Exercise description: Send back exactly the lines from the opening line of the records below through the one with "monoclinic Ba4Zr4Te3Se9 (space".

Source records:
/---

Computed values

cubic potassium tetraselenoantimonate (space group I-43m) by HSE06 → theoretical energy band gap 2.4 eV
trigonal Rb3LuAs2O6 (space group P-3m1) by HSE06 → theoretical energy band gap 4.5 eV
rhombohedral HgCdBeP3N7 (space group R3m) by r2SCAN → theoretical energy band gap 0.0 eV
Ba2LuNbO6 (space group I4/m) by DD-RSH-CAM with spin-orbit coupling → theoretical energy band gap 5.6 eV
trigonal NaSmS2 (space group P-3m1) by HSE06 (remark: 4f levels left out) → theoretical energy band gap 3.0 eV
orthorhombic silver selenide (space group Cmce) by HSE06 → theoretical energy band gap 0.0 eV; vs experimental value: Ag2Se (P212121): band gap = 0.2 eV (polycrystal)
Ba3Cd2O3Se2 (space group R3m) by HSE06 → theoretical energy band gap 2.8 eV
triclinic chloryl fluoride (space group P1) by r²SCAN+rVV10 → theoretical energy band gap 3.7 eV
rock-salt magnesium sulfide (space group Fm-3m) by r²SCANh → theoretical energy band gap 4.1 eV
orthorhombic Mn3Sb2 (space group Ibam) by r2SCAN → theoretical energy band gap 0.0 eV
monoclinic Ba4Zr4Te3Se9 (space group Pm) by HSE06 → theoretical energy band gap 0.4 eV
orthorhombic Si2As2Te (space group Imm2) by HSE06 → theoretical energy band gap 0.5 eV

First-principles data

WC predicts that La2Ni2SnSiN2 (P4mm) has a N(E) within ~0.2 eV of E$_{F}$ of 0.469 states/eV per atom. PBEsol predicts that Cu$_{10}$AlCo (P$\bar{6}$2m, hexagonal) has a R(589 nm) of 71.30 %, an imaginary part of the refractive index at 589 nm of 4.143, an index of refraction at 193 nm of 1.119 and an imaginary part of the refractive index at 193 nm of 1.741. BEEF-vdW gives NbAlN (P4/nmm) (remark: doubtful: the cell is unstable against strain in DFT) a modulus of rigidity (Hill average) of 94.88 GPa, a modulus of elasticity (Hill average) of 239.7 GPa, a C$_{11}$ of 332.0 GPa, a C$_{12}$ of 182.3 GPa, a C$_{13}$ of 129.1 GPa and a C$_{33}$ of 152.6 GPa. r2SCAN predicts that Cu$_{3}$Bi (I4/mmm, tetragonal) has a N(E) within ~0.2 eV of E$_{F}$ of 0.325 states/eV per atom, a Fermi velocity averaged over the Fermi surface of 9.011 10⁵ m/s and a ΔE relative to P63/mmc of 111.2 meV atom⁻¹. r2SCAN predicts that NbCo$_{6}$Ti$_{5}$ (Cmmm, orthorhombic) (under 2 GPa pressure) (remark: doubtful: the average over energy may be far from the value at the Fermi level itself, and can even change the other way) has a N(E) within ~0.4 eV of E$_{F}$ of 0.659 states/eV per atom. LDA predicts that CS2 (Cmce) (remark: doubtful: it relaxed to a cell whose proportions differ from the given one's by over 8%) has a lowest optical phonon frequency at Γ (imaginary shown as negative) of 51.82 cm-1. r²SCAN+SOC gives Sc2PdCu (Fm-3m) a N(E) within ~0.2 eV of E$_{F}$ of 0.670 states/eV per atom and a Fermi velocity averaged over the Fermi surface of 5.347 10⁵ m/s. LDA gives SnHfBr6 (C2/m) a calculated E$_{gap}$ of 2.02 eV.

\---

Solved problem:
Computed values

cubic potassium tetraselenoantimonate (space group I-43m) by HSE06 → theoretical energy band gap 2.4 eV
trigonal Rb3LuAs2O6 (space group P-3m1) by HSE06 → theoretical energy band gap 4.5 eV
rhombohedral HgCdBeP3N7 (space group R3m) by r2SCAN → theoretical energy band gap 0.0 eV
Ba2LuNbO6 (space group I4/m) by DD-RSH-CAM with spin-orbit coupling → theoretical energy band gap 5.6 eV
trigonal NaSmS2 (space group P-3m1) by HSE06 (remark: 4f levels left out) → theoretical energy band gap 3.0 eV
orthorhombic silver selenide (space group Cmce) by HSE06 → theoretical energy band gap 0.0 eV; vs experimental value: Ag2Se (P212121): band gap = 0.2 eV (polycrystal)
Ba3Cd2O3Se2 (space group R3m) by HSE06 → theoretical energy band gap 2.8 eV
triclinic chloryl fluoride (space group P1) by r²SCAN+rVV10 → theoretical energy band gap 3.7 eV
rock-salt magnesium sulfide (space group Fm-3m) by r²SCANh → theoretical energy band gap 4.1 eV
orthorhombic Mn3Sb2 (space group Ibam) by r2SCAN → theoretical energy band gap 0.0 eV
monoclinic Ba4Zr4Te3Se9 (space group Pm) by HSE06 → theoretical energy band gap 0.4 eV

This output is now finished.